Virginia Railway Express is threatening to end its contract with Amtrak unless it gets assurances that the national passenger railroad's financial problems will not interfere with the Northern Virginia commuter rail service.
VRE officials said they would seek a different contractor to operate the commuter trains in June if they do not reach a new agreement.
Amtrak provides maintenance, crew members and access to Union Station for VRE under the $13.5-million-a-year contract. It provides personnel or service to 11 commuter rail agencies nationwide.
"We just don't want to be surprised because of the pending changes to Amtrak that could force the VRE to operate in a less than acceptable manner," said Pete Sklannik Jr., VRE's chief operating officer.
He was referring to a move in Congress to reorganize Amtrak because of its persistent operating losses. The railroad ran a $1.2 billion deficit last year.
An alternative being considered among Senate and House Republicans leading the restructuring drive would end all Amtrak's cross-country and long-distance routes.
Instead, the railroad would oversee a series of high-speed regional networks. The Northeast Corridor would be one of them. Others would operate between major cities in California, Florida and the Midwest.
In July, Amtrak came within days of stopping all passenger service nationwide when it ran out of money. Only an emergency $205 million appropriation and $100 million loan guarantee from Congress saved it from a shutdown.
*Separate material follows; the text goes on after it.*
Q: What does rVV10 give for MnNi2S6 [C2/m] (remark: without LO-TO splitting)?
A: The highest Γ-point phonon frequency is 343 cm^-1.

Task: estimate the PBEsol result for Mg2Pb2Se3Te [P1] (remark: doubtful: it relaxed to a cell whose proportions differ from the given one's by over 8%; without LO-TO splitting).
Answer: highest Γ-point phonon frequency 232 cm^-1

However, the near shutdown shook the confidence of commuter rail systems that depend on Amtrak for service or infrastructure.
"When this whole shutdown scenario almost happened, we found out how vulnerable we were," Mr. Sklannik said. "What will the story be a couple of years from now?"
The Massachusetts Bay Transportation Authority has replaced Amtrak to operate its commuter trains. Last month, the MBTA announced it would give its $1.07 billion, five-year contract to a private consortium called the Massachusetts Bay Commuter Railroad Co.
The consortium includes European transit operator Connex, Montreal's Bombardier Transportation and a Boston consulting firm.
MBTA officials said Amtrak's financial difficulties are diminishing the quality of its service. Amtrak chose not to bid on the contract when the MBTA added requirements for the new contract that would make it more costly for the railroad.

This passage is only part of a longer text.